Modris Eksteins "Rites of Spring" is already considered a classic by many after only slightly more than a decade in print. It's a daring *cultural* history of World War I; Eksteins' controversial thesis is that modernism caused the war. Usually the Great War is seen as the last gasp of old Europe and the sentimental Victorian age, and modernist angst was ushered in by the psychological impact of the bloodbath. Eksteins demonstrates that the savagery was in the air beforehand--the horrors were well underway in the minds of European artists and intellectuals before the first shot was fired. The title comes from Stravinsky, of course, who was one of those artists who glorified the idea of purgation through violence (they were playing with fire). The concept reached its logical conclusion with Joseph Goebbels' proclamation that war was "spring without end!" Eksteins writes in a cool but passionate style that is unusually compelling.
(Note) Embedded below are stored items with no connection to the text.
crystal & symmetry & theory & bulk modulus B$_0$ [GPa] \\
\hline
La$_2$Tl$_3$Cu$_3$Te$_3$S$_3$ & Cc & ML-DFT-r2SCAN & 39.5 \\
TaMoRe$_2$ & Fm$\bar{3}$m & ML-DFT-r2SCAN & 316 \\
BaMg$_3$BPt$_8$ & I4mm & ML-DFT-r2SCAN & 139 \\
Ti$_7$Sb & Fm$\bar{3}$m & ML-DFT-r2SCAN & 113 \\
Estimates, from a fitted model

# ML-estimated work function [electron volts]; ML-estimated thermal conductivity [W m⁻¹ K⁻¹]; ML-estimated Debye temperature Θ_D [K]
Fe(BiTe2)2: 4.61, 1.38, 147
SiBi2: 4.34, 11.4, 138
AlH9C3: 4.87, 3.83, 328
RbYSe2 (rubidium yttrium selenide): 4.12, 2.42, 236
Te6P6Ir5: 4.84, 14.8, 351
As3Pd3W2: 4.72, 5.8, 238
La0.73Sr0.27B6 (lanthanum strontium boride): 2.51, 60, 777
Mn0.36Mo0.64C: 4.54, 24.2, 652
La0.35Sr2.65Mn2O7 (lanthanum strontium manganese oxide) (space group I4/mmm): 4.53, 2.13, 483
SnSb2O4: 5.23, 2.30, 260
Ru5MnSe (ruthenium manganese selenide): 4.72, 12.4, 367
- MgSn2 (I4/mmm), (110) surface: an ML model of the study of adsorption in HSE06 (starting from r2SCAN's structures) HSE06-calculated nitrogen adsorption energy ΔE_N 0.58 eV
- R-3m BaTiF6 (11-20)/F-43m SiC (110) heterostructure: ML-r2SCAN+rVV10 with HSE06 band edges band offset VBM(BaTiF6) − VBM(SiC) -5.19 eV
Properties predicted by machine learning for real and hypothetical materials (not first-principles results)

CuGaSnS4 (I-4) was studied in ML-DFT-r2SCAN, where its bulk modulus equals 45 GPa.
Mg3Ga6Fe2Sn2 (P-6c2) was studied in ML-DFT-r2SCAN, where its bulk modulus equals 68 GPa.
P63/mmc Ru(10-11) on Fd-3m C(111); ML-r2SCAN+rVV10 with HSE06 band edges (remark: this method failed a lab check); electron barrier: 4.4 eV
Ti6SnIr5 [Cmmm], (311) surface; ML-r2SCAN meta-GGA; work function: 4.2 eV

formula; symmetry; system; method; ionization potential [eV]
GeSiS3; P21/c; (10-1) face; ML-r2SCAN+rVV10; 5.98
Cs6CdGeSb4; P21/m; (102) surface; ML-r2SCAN; 2.32
La(IO3)3; P63; (10-10) face; ML-r2SCAN; 7.39
In2O3; Ia-3; (111) surface; ML-r2SCAN+rVV10; 6.50
C2H9BKN; P21/c; (11-1) surface; ML-r2SCAN; 5.13
Cu2Sc2O5; I41/amd; (116) face; ML-r2SCAN; 5.21
ZnGa2TiO6; I212121; (012) face; ML-r2SCAN; 6.89
Na2Sr4Ca7Si4S14; P-3m1; (0001) face; ML-r2SCAN+rVV10; 2.36
RbLi3Se2; P-3m1; (10-10) face; ML-r2SCAN+rVV10; 3.71
NaLiGe2N2; Pmc21; (010) surface; ML-r2SCAN+rVV10; 3.47
Sr3Zr2O5Se2; Cmc21; (100) face; ML-r2SCAN; 5.89
Bi8S2I3Br3O8; P4/nmm; (112) face; ML-r2SCAN+rVV10; 5.46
Estimates from a network trained on simulations for materials that may not exist:

We ran ML-r2SCAN+rVV10 on bilayer SnTe2 (remark: this method failed a lab check) and found that its work of separation is 0.323 J/m². When 2L-IrI3 is calculated with ML-r2SCAN+rVV10 (remark: this method failed a lab check), the work of separation is 0.251 J/m². We ran ML-r2SCAN+rVV10 on 2L-TaSe2 (remark: this method failed a lab check) and found that its work of separation is 0.359 J/m². We ran ML-r2SCAN+rVV10 on 2L-MnSe2 (remark: this method failed a lab check) and found that its work of separation is 0.316 J/m². When 2L-ZnTeSe3 is calculated with ML-r2SCAN+rVV10 (remark: this method failed a lab check), the work of separation is 0.322 J/m². We ran ML-r2SCAN+rVV10 on bilayer HfTiTe4 (remark: this method failed a lab check) and found that its work of separation is 0.338 J/m². When 2L-ScPS4 is calculated with ML-r2SCAN+rVV10 (remark: this method failed a lab check), the work of separation is 0.229 J/m². We ran ML-r2SCAN+rVV10 on 2L-Zr2SiAsS2 (remark: this method failed a lab check) and found that its work of separation is 0.423 J/m². We ran ML-r2SCAN+rVV10 on 2L-CuBr2 (remark: this method failed a lab check) and found that its work of separation is 0.219 J/m². When 2L-YPS4 is calculated with ML-r2SCAN+rVV10 (remark: this method failed a lab check), the work of separation is 0.217 J/m². We ran ML-r2SCAN+rVV10 on bilayer FeBr2 (space group 166) (remark: this method failed a lab check) and found that its work of separation is 0.214 J/m². When 2L-TaNi2SSe is calculated with ML-r2SCAN+rVV10 (remark: this method failed a lab check), the work of separation is 0.368 J/m².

LaScPd [P4/nmm] was studied in ML-DFT (r2SCAN), where its formation energy equals -0.60 eV per atom. Ca3Ni3Sb16Pd6Pt8 [C2/m] was studied in ML-DFT (r2SCAN), where its formation energy equals -0.54 eV per atom.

Machine-learning estimates for known or invented materials.

Formula  Functional  Unrelaxed work of adhesion [J/m^2]
arsenic(01-12)/ML zirconium triselenide junction  ML-r2SCAN+rVV10  0.42
monolayer phosphorene on Ir(100)  ML-r2SCAN+rVV10  4.62
palladium ditelluride/ML palladium disulfide junction  ML-r2SCAN+rVV10  0.30
niobium nitride (100)/ML gallium telluride junction  ML-r2SCAN+rVV10  0.86
nickel disilicide (111)/ML antimonene junction  ML-r2SCAN+rVV10  0.79
zirconium silicon selenide/ML gallium(II) sulfide junction  ML-r2SCAN+rVV10  0.25
titanium carbide (100)/ML bismuth oxybromide junction  ML-r2SCAN+rVV10  0.33
1T-TaSe2/ML tin selenide junction  ML-r2SCAN+rVV10  0.39
ruthenium(11-20)/ML tin diselenide junction  ML-r2SCAN+rVV10  6.39
cobalt(10-10)/ML hafnium diselenide junction  ML-r2SCAN+rVV10  1.08
monolayer Sb2Te3 on TaSe2  ML-r2SCAN+rVV10  0.30
iridium(100)/ML zirconium disulfide junction  ML-r2SCAN+rVV10  2.34
niobium(110)/ML platinum ditelluride junction  ML-r2SCAN+rVV10  2.02
Nb2CS2/ML bismuth selenide junction  ML-r2SCAN+rVV10  0.27
zirconium silicon selenide/ML molybdenum disulfide junction  ML-r2SCAN+rVV10  0.29
tungsten disilicide (110)/ML zirconium nitride chloride junction  ML-r2SCAN+rVV10  0.38
palladium(100)/ML bismuth selenide junction  ML-r2SCAN+rVV10  2.35
gold(110)/ML bismuth oxybromide junction  ML-r2SCAN+rVV10  0.45
molybdenum(110)/ML zirconium disulfide junction  ML-r2SCAN+rVV10  2.50
vanadium nitride (100)/ML palladium disulfide junction  ML-r2SCAN+rVV10  0.81
monolayer HfSe2 on Au(111)  ML-r2SCAN+rVV10  0.58
vanadium ditelluride/ML hafnium diselenide junction  ML-r2SCAN+rVV10  0.27
titanium nitride (110)/ML α-In2Se3 (tetrahedral indium down) junction  ML-r2SCAN+rVV10  2.77
monolayer TiS3 on Cu(100)  ML-r2SCAN+rVV10  1.55
thallium(0001)/ML tin disulfide junction  ML-r2SCAN+rVV10  0.61
palladium(111)/ML bismuth selenide junction  ML-r2SCAN+rVV10  1.56
monolayer PtS2 on HfTe2  ML-r2SCAN+rVV10  0.24
platinum(111)/ML bismuth telluride junction  ML-r2SCAN+rVV10  1.65
osmium(10-10)/ML germanium monosulfide junction  ML-r2SCAN+rVV10  3.54
rhodium(110)/ML bismuth oxyiodide junction  ML-r2SCAN+rVV10  1.05
monolayer WSe2 on ZrSiS  ML-r2SCAN+rVV10  0.31
monolayer PtTe2 on VS2  ML-r2SCAN+rVV10  0.34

Estimates, from a fitted model

ML-estimated band gap [eV]:
Pd<sub>0.02</sub>Ag<sub>0.98</sub>As 0.70
AsInSe<sub>4</sub> 1.80
Na<sub>0.25</sub>K<sub>0.75</sub>ErPO<sub>4</sub>F 7.29
Y8Fe2PtS16 1.12
BaGeOS<sub>2</sub> 3.69
HoH<sub>0.3</sub>O<sub>1.7</sub> 5.29
Ba3Se9Bi4 0.66
AgGaS<sub>4</sub>Zn<sub>2</sub> 2.81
A sulfur antisite on the mercury site in ZnHgS2 (Pmc21) was studied in ML-r2SCAN with HSE06 band edges (remark: further charges may be stable), where its (0/+) charge transition level above the VBM equals 0.5 eV.
A missing gadolinium atom in Gd4O5 (I4cm) was studied in ML-DD-RSH-CAM (remark: further charges may be stable), where its (0/+) charge transition level above the VBM equals 0.3 eV.
Within ML-r2SCAN with HSE06 band edges, substitutional hafnium on the aluminum site in AlZnTl2LiS4 (C222) (remark: further charges may be stable) is found to have a (0/+) charge transition level above the VBM of 2.0 eV.
Within ML-r2SCAN with HSE06 band edges, Te on Ba's site in Ba5TeS4 (C2/m) (remark: further charges may be stable) is found to have a (0/+) charge transition level above the VBM of 0.6 eV.
Within ML-hybrid DFT (HSE06), Th vacancy in CaAl2ThO6 (Pmn21) (remark: further charges may be stable) is found to have a (0/+) charge transition level above the VBM of 1.0 eV.
Within ML-hybrid DFT (HSE06), substitutional nitrogen on the phosphorus site in CaSrP2 (P-62m) (remark: further charges may be stable) is found to have a (0/+) charge transition level above the VBM of 0.2 eV.
Within ML-DD-RSH-CAM, a missing oxygen atom in Lu2OCl4 (Pnna) (remark: further charges may be stable) is found to have a (0/+) charge transition level above the VBM of 4.8 eV.
Substitutional zirconium on the scandium site in GaScZnO4 (Cmcm) was studied in ML-hybrid DFT (HSE06) (remark: further charges may be stable), where its (0/+) charge transition level above the VBM equals 4.1 eV.
Ni on Ga's site in GaAlP2 (P-4m2) was studied in ML-r2SCAN with HSE06 band edges (remark: further charges may be stable), where its (0/+) charge transition level above the VBM equals 0.2 eV.
Substitutional magnesium on the aluminum site in kappa-Al2O3 was studied in ML-DD-RSH-CAM (remark: further charges may be stable), where its (0/+) charge transition level above the VBM equals 1.1 eV.
Pt on Si's site in Na4SiO4 (P-1) was studied in ML-hybrid DFT (HSE06) (remark: further charges may be stable), where its (0/+) charge transition level above the VBM equals 1.5 eV.
Within ML-hybrid DFT (HSE06), a beryllium antisite on the sulfur site in Be4CdS5 (P3m1) (remark: further charges may be stable) is found to have a (0/+) charge transition level above the VBM of 1.5 eV.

# Approximate values from a learned model for real and hypothetical materials

Calculations on the (100) surface of LaNi3 in P-4m2 with ML-r²SCAN yield an E_surf of 1.31 J/m².

With ML-r²SCAN, we obtain for the (10-11) surface of SrZn2 in P6/mmm an E_surf of 0.67 J/m².

Calculations on the (211) surface of CoZn4 in P213 with ML-r²SCAN yield an E_surf of 1.28 J/m².

Calculations on the (301) surface of ZrCCu in Imma with ML-r²SCAN yield an E_surf of 1.85 J/m².

With ML-r²SCAN, we obtain for the (001) surface of Ti4AuIn3 in P4/mmm an E_surf of 1.57 J/m².

With ML-r²SCAN, we obtain for the (10-11) surface of TmCo10Si12 in R-3c an E_surf of 1.93 J/m².

With ML-r²SCAN, we obtain for the (001) surface of WCrSe6 in P21 an E_surf of 0.07 J/m².

With ML-r²SCAN, we obtain for the (011) surface of AlPd3Th2 in Imma an E_surf of 1.33 J/m².

With ML-r²SCAN, we obtain for the (100) surface of Hf9Zr4Sc3N9 in P-421m an E_surf of 1.75 J/m².

With ML-r²SCAN, we obtain for the (0001) surface of SrPd2Ga3 in P6/mmm an E_surf of 1.19 J/m².

With ML-r²SCAN, we obtain for the (11-20) surface of Ga2In3 in P-3m1 an E_surf of 0.38 J/m².

Calculations on the (3-1-21) surface of ScSn3O6 in R-3 with ML-r²SCAN yield an E_surf of 0.49 J/m².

W₂CoYO₈ (No. 2) was studied in ML-HSE06, where its estimated E_gap equals 1.41 eV.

# Output of a DFT surrogate for real and hypothetical materials

We ran ML-r2SCAN on AlNi2 in I41/amd and found that its Q_LSP (−ε′/ε″) at 633 nm is 0.45.

When Ba3Sr2Ca4 in C2/m is calculated with ML-r2SCAN, the Q_LSP (−ε′/ε″) at 633 nm is 1.35.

the interface of AgNbO3 with PbSnO3 (substrate: Ba0.5Pb0.5TiO3(001)) was studied in an ML model of a dielectric-dependent hybrid+SOC (remark: this method failed a lab check), where its CBM of the second layer relative to the first layer equals 0.67 eV.
Within an ML model of a dielectric-dependent hybrid+SOC, β-Al0.75In0.5Ga0.75O3/β-In0.25Ga1.75O3 on β-Al1.5In0.5O3(001) (remark: this method failed a lab check) is found to have a CBM of the second layer relative to the first layer of -0.20 eV.
the interface of PbHfO3 with YLuO3 (substrate: BaSn0.5Ti0.5O3(001)) was studied in an ML model of a dielectric-dependent hybrid+SOC (remark: this method failed a lab check), where its CBM of the second layer relative to the first layer equals 2.94 eV.
Within an ML model of a dielectric-dependent hybrid+SOC, the interface of Sr0.5Ca0.5SnO3 with K0.5Na0.5NbO3 (substrate: KTa0.5Nb0.5O3(001)) (remark: this method failed a lab check) is found to have a CBM of the second layer relative to the first layer of -0.98 eV.
Within an ML model of a dielectric-dependent hybrid+SOC, the interface of Sr0.5Ca0.5Zr0.5Ti0.5O3 with K0.5Na0.5TaO3 (substrate: Sr0.5Pb0.5Hf0.5Sn0.5O3(001)) (remark: this method failed a lab check) is found to have a CBM of the second layer relative to the first layer of -0.64 eV.
Within an ML model of a dielectric-dependent hybrid+SOC, the interface of SrZr0.75Hf0.25O3 with LaAlO3 (substrate: SrTiO3(001)) (remark: this method failed a lab check) is found to have a CBM of the second layer relative to the first layer of -0.17 eV.
the interface of β-(In0.25Ga0.75)2O3 with β-Al0.5In0.25Ga1.25O3 (substrate: β-Al0.75In0.5Ga0.75O3(001)) was studied in an ML model of a dielectric-dependent hybrid+SOC (remark: this method failed a lab check), where its CBM of the second layer relative to the first layer equals 0.46 eV.
the interface of PbHfO3 with BaSn0.5Ge0.5O3 (substrate: SrTiO3(001)) was studied in an ML model of a dielectric-dependent hybrid+SOC (remark: this method failed a lab check), where its CBM of the second layer relative to the first layer equals -2.16 eV.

ML-r2SCAN gives Rb18U3Tc2O21 [#2] a C12 of 29 GPa.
Compound	Symmetry	Case	Functional	Antisite pair formation energy (nearby sites) [eV]
LiO3V	#148	paired Li-on-V and V-on-Li antisites, charge: 0	ML-r2SCAN meta-GGA	2.45
Cu2Zn	#140	paired Zn-on-Cu and Cu-on-Zn antisites, charge: 0	ML-r2SCAN meta-GGA	0.29
Al2Be3O18Si6 beryl	-	paired Si-on-Al and Al-on-Si antisites, charge: 0	ML-r2SCAN meta-GGA	2.33
HfNi	#148	paired Ni-on-Hf and Hf-on-Ni antisites, charge: 0	ML-r2SCAN meta-GGA	2.82
Mg2PdZr	#63	paired Pd-on-Mg and Mg-on-Pd antisites, charge: 0	ML-r2SCAN meta-GGA	1.31
Rh3RuTa4Y2	#174	paired Rh-on-Ru and Ru-on-Rh antisites, charge: 0	ML-r2SCAN meta-GGA	-0.08
Cr3CuNi3Pt	#55	paired Ni-on-Pt and Pt-on-Ni antisites, charge: 0	ML-r2SCAN meta-GGA	-0.11
La2Mn5S7	#9	paired Mn-on-La and La-on-Mn antisites, charge: 0	ML-r2SCAN meta-GGA	1.79
Fe7Rh	#143	paired Rh-on-Fe and Fe-on-Rh antisites, charge: 0	ML-r2SCAN meta-GGA	-0.21
InO4Rb2Sc	#164	paired Rb-on-Sc and Sc-on-Rb antisites, charge: 0	ML-r2SCAN meta-GGA	3.61
SrSn2Ag	Cmcm	Ag and Sn on each other's sites, charge: 0	ML-r2SCAN meta-GGA	0.42
AlCa8Cu2	#12	paired Cu-on-Ca and Ca-on-Cu antisites, charge: 0	ML-r2SCAN meta-GGA	1.45
Pt3V	#59	paired Pt-on-V and V-on-Pt antisites, charge: 0	ML-r2SCAN meta-GGA	1.20
CPbSc3	#221	paired C-on-Pb and Pb-on-C antisites, charge: 0	ML-r2SCAN meta-GGA	6.36
RuGa2	I4/mcm	Ru and Ga on each other's sites, charge: 0	ML-r2SCAN meta-GGA	2.24
ordered Ba0.5Ca0.5GeN2	#195	paired Ge-on-Ba and Ba-on-Ge antisites, charge: 0	ML-r2SCAN meta-GGA	5.42
ordered HfGe0.75Si0.25	#11	paired Ge-on-Si and Si-on-Ge antisites, charge: 0	ML-r2SCAN meta-GGA	0.03
Co3Mg	#187	paired Co-on-Mg and Mg-on-Co antisites, charge: 0	ML-r2SCAN meta-GGA	0.44
Cu3VS4	P-43m	Cu and V on each other's sites, charge: 0	ML-r2SCAN meta-GGA	3.02
LiInSeS	P3m1	Li and Se on each other's sites, charge: 0	ML-r2SCAN+rVV10	2.69
BaO6SrTaY	#146	paired O-on-Ta and Ta-on-O antisites, charge: 0	ML-r2SCAN meta-GGA	10.76
AlCu2Pd6	#69	paired Al-on-Cu and Cu-on-Al antisites, charge: 0	ML-r2SCAN meta-GGA	0.17
AlGa2N3	#36	paired Al-on-Ga and Ga-on-Al antisites, charge: 0	ML-r2SCAN meta-GGA	0.04
SiV3	#221	paired V-on-Si and Si-on-V antisites, charge: 0	ML-r2SCAN meta-GGA	1.31
CoSn	#123	paired Co-on-Sn and Sn-on-Co antisites, charge: 0	ML-r2SCAN meta-GGA	2.45
BaCu	Pm-3m	Cu and Ba on each other's sites, charge: 0	ML-r2SCAN meta-GGA	2.98
CaO2Ti	#166	paired Ti-on-Ca and Ca-on-Ti antisites, charge: 0	ML-r2SCAN+U	1.75
Ca3O8P2	#64	paired P-on-Ca and Ca-on-P antisites, charge: 0	ML-r2SCAN meta-GGA	6.10
CaIrGe2	Immm	Ge and Ir on each other's sites, charge: 0	ML-r2SCAN meta-GGA	1.81
Ga3Pd	#62	paired Pd-on-Ga and Ga-on-Pd antisites, charge: 0	ML-r2SCAN meta-GGA	0.88
AuFe18GaGe4	#123	paired Fe-on-Ga and Ga-on-Fe antisites, charge: 0	ML-r2SCAN meta-GGA	0.03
A fitted model's guesses for known or invented materials

Calculations on a Pd3Mo gate on a-HfO2 with ML-r2SCAN meta-GGA (remark: a learned potential made the glass) yield an unrelaxed W_sep of 1.4 J/m2.

With ML-r2SCAN+rVV10 and PBEsol+U, we obtain for YMnInTe3 (space group Pnma) a total (electronic + ionic) dielectric constant of 24.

Approximate values from a learned model for known or invented materials:

At the ML-r2SCAN meta-GGA level, Al7InGe8Ir7Rh (R3) shows a Drude plasma energy ħΩ_p of 2.54 eV.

Estimates, from a fitted model

For each compound: ML-estimated volume per atom [Å³]; ML-estimated formation enthalpy [eV/atom]; ML-estimated polycrystalline Young's modulus [GPa]; ML-estimated thermal conductivity [W/(m K)]; ML-estimated Debye temperature [K]
Au2Ge8S3Br2, 23.4, -0.25, 40.2, 0.90, 190
Li18Si2GeO15, 9.35, -2.42, 124, 3.57, 704
K2SeI6, 39.9, -0.69, 14.7, 0.497, 113
C8H5Al2O6Te2, 14.09, -0.76, 23.3, 2.99, 252
PH5C7FO2, 10.73, -0.34, 18.0, 2.31, 291
NdLaCuO3, 15.12, -2.94, 142, 1.55, 358
Cl2Eu3H, 26.2, -1.64, 47.0, 1.94, 200
K12Si6C4N2O13, 17.05, -2.00, 51, 1.27, 361
LiY4AuS8, 21.5, -1.89, 80, 1.14, 288
Ca2Nd2NiO6, 13.41, -3.11, 171, 2.03, 425
GeLi6P2C6N4, 16.09, -0.16, 29.3, 3.64, 305
Mg2Cd2OF6, 12.01, -2.92, 107, 2.14, 390
Zr4V2Si5 (zirconium vanadium silicide), 16.37, -0.86, 254, 10.9, 486
Na2GeH16Te3O8, 13.15, -0.94, 20.9, 1.52, 244
KAg5Te3 (potassium silver telluride) (P42/mnm), 26.0, -0.33, 30.7, 0.206, 141
Sb8Pt5, 21.9, -0.46, 121, 17.4, 234
BaCuSnO4 (Pnma), 13.95, -2.04, 129, 2.70, 371
NdSb4N2, 23.3, -0.35, 60, 6.7, 209
BGaHNaO9P2, 10.53, -2.40, 102, 2.14, 535
Sb0.59Eu0.41Pd3S4, 18.78, -0.62, 74, 1.44, 243
intermetallic BaCuSn, 29.7, -0.45, 53, 5.3, 203
BaV3O5 (barium vanadium oxide), 11.56, -2.67, 205, 3.68, 507
RbAlNb2HBiO9, 13.12, -2.46, 115, 1.00, 368
NbSbRh, 18.56, -0.48, 137, 5.9, 253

Compound	Method	Remark	Young's modulus [GPa]
amorphous Ti₂₂.₉Zr₈.₉Ba₂.₄O₆₅.₉	ML-r2SCAN+rVV10	a learned potential made the glass	117
amorphous Zr55Ba20Si14Hf11 oxide	ML-r2SCAN+rVV10	a learned potential made the glass	94
amorphous In₂₉.₉Si₄.₆Sn₃.₈O₆₁.₇	ML-r2SCAN+rVV10	a learned potential made the glass	105
amorphous Se61Mo39 oxynitride with 55% N	ML-r2SCAN+rVV10	a learned potential made the glass	44.6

ML estimates for materials that may not exist (not first-principles results).

LaSc3P4 [Fm-3m] by ML-r2SCAN => resistivity ρ at 300 K 30.6 μΩ cm
tetragonal ZnPt [P4/mmm, no. 123] by ML-PBEsol => resistivity ρ at 300 K 3.20 μΩ cm
cubic Rh₆Ti₂B [Fm-3m, no. 225] by ML-r2SCAN => resistivity ρ at 300 K 15.6 μΩ cm
Mg8Ni [I4/mmm] by ML-r2SCAN => resistivity ρ at 300 K 9.1 μΩ cm
trigonal V₂Se [P-3m1, no. 164] by ML-PBEsol => resistivity ρ at 300 K 84 μΩ cm
YTaFe [P4/nmm] by ML-r2SCAN => resistivity ρ at 300 K 41.8 μΩ cm
orthorhombic NbTe₃ [Cmcm, no. 63] by ML-r2SCAN => resistivity ρ at 300 K 64 μΩ cm
monoclinic Al₆N₅ [C2/m, no. 12] by ML-PBEsol => resistivity ρ at 300 K 17.5 μΩ cm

Estimates from a network trained on simulations for real and hypothetical materials (not simulated directly).

Crystal	Space group	System	Method	Remark	Result
amorphous silicon boron oxynitride (B/(Si+B) = 0.41, N/(N+O) = 0.29)	-	-	ML-r2SCAN+rVV10	a learned potential made the glass	mass density 2.23 g/cm^3
MoIr/AlN(0001) Schottky junction	-	-	ML-r2SCAN with HSE06 band edges	this method failed a lab check	Schottky barrier to the conduction band 3.18 eV
orthorhombic OsAs2(010)/cubic InP(100) heterostructure	-	-	ML-r2SCAN+rVV10 with HSE06 band edges	-	valence band discontinuity ΔEv (positive if higher in OsAs2) -0.05 eV
ML WSi2N4/Ti3C2Cl2 interface	-	-	ML-r2SCAN+rVV10 with HSE06 band edges	this method failed a lab check	Schottky barrier to the conduction band 1.90 eV
Cs2NbF6	C2/m	-	ML-r2SCAN and HSE06	-	ε(0) 6.9
lead disulfide	Fd-3m	H interstitial (H_{i})	ML-r2SCAN with HSE06 band edges	further charges may be stable	(+1/0) thermodynamic transition level above the valence band edge 1.03 eV
a-As0.16Te0.26Se0.58	-	-	ML-r2SCAN+rVV10	a learned potential made the glass	ΔE_form 0.04 eV/atom
Fm-3m VH2(111) on P-4m2 AlInAs2(100) [zincblende (110)]	-	-	ML-r2SCAN+rVV10 with HSE06 band edges	this method failed a lab check	Schottky barrier to the conduction band 0.42 eV
Be3Al on amorphous Al2O3	-	-	ML-DFT (r2SCAN)	a learned potential made the glass; this method failed a lab check	effective workfunction Φ_eff 3.62 eV
a-Ga0.14Ge0.14Sb0.25Te0.38Se0.09	-	-	ML-r2SCAN+D3	a learned potential made the glass	predicted band gap excluding tail states 1.10 eV
NaSbO3/SrHfO3 heterojunction, coherently strained to (001)-oriented PrScO3	-	-	an ML model of a dielectric-dependent hybrid+SOC	this method failed a lab check	valence band discontinuity ΔEv (positive if higher in NaSbO3) -0.12 eV
a-As0.25Sb0.09S0.66	-	-	ML-hybrid DFT (HSE06)	a learned potential made the glass	predicted band gap excluding tail states 2.50 eV
CsPdSi	Pnma	-	ML-DFT (r2SCAN)	-	E_f -0.28 eV/atom
BaTePS2	P-1	-	ML-DFT (r2SCAN)	-	isotropic average of the lattice thermal conductivity tensor at 300 K without isotopic disorder (phonon Boltzmann equation, r2SCAN meta-GGA) 0.81 W m⁻¹ K⁻¹
Rb2Ca2MgHgCl10	C2/c	-	ML-r2SCAN+rVV10	-	effective mass of holes 7.8 mₑ
amorphous As29Ga15Te31Se25	-	-	ML-hybrid DFT (HSE06)	a learned potential made the glass	predicted band gap excluding tail states 1.62 eV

Within ML-r²SCAN+rVV10, amorphous Ge0.51Si0.49O0.49N (remark: a learned potential made the glass) is found to have an energy of formation of -1.15 eV atom⁻¹.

Machine-learning estimates for known or invented materials (not first-principles results):

La2Ga3Mg5 (Ibam, #72) was studied in ML-r2SCAN, where its elastic constant (C66) equals 44.8 GPa.
Ca7Tl3C2 (Cmmm, #65) was studied in ML-r2SCAN, where its elastic constant (C66) equals 25.6 GPa.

This is a must read for history buffs and anyone who wants to know why the last century was a slaughterhouse.

History Rendered in Music

I found Ecksteins take on the first half of the twentieth century completely enthralling. Some arguments convince by logic and fact, others by force, others still by sheer eloquence. Ecksteins' work falls into the last category. And how does one defend it except by saying 'read for yourself'? Of course he may play fast and loose with events; his observations flit across the the century with the vitality and impulsiveness he attributes to the modern age itself. Basically, Ecksteins is trying to demonstrate how the Great War began as a clash or two great cultural ideas (a conservative one represented mostly by England and France, and a modernist, spritual one represented by Germany), and ended with Germany's defeat on the battlefield but the victory of her modernist spirit. these modernist sentiments were already in embryo in the years before the war, but particularly in Germany. The utter destruction and seeming senselessness of the war, its incongruity with everything we had thus far been led to believe in, assured continued life and well-being to the modernist "ethos". This ethos is difficult to explain but may be characterized as a concern with "life lived" rather than "life examined". The moment became predominant. Aesthetics took precedence over ethics, art over history. Within 15 years of the end of WWI these modernist notions resurfaced with a new terrible face, that of Nazism, whose cult of ultimate egotism, and a focus on spectacle in its mad dash to recreate the world, made it the most visible legacy of the birth of the modern. Hitler was a veteran of the trenches, this is no paradox. Ecksteins takes a very literary approach to history. Musical would be better imagery. Unconcerned with tables or statistics, Ecksteins composes a historical symphony; his text flows like music, at times with no seemingly logical connection to his facts other than that, flowing one into the other, they could not be otherwise. If you're a legalist at heart stay away. If you're a poet who loves history you may find yourself mulling over Ecksteins the way you hum an irrepressible tune.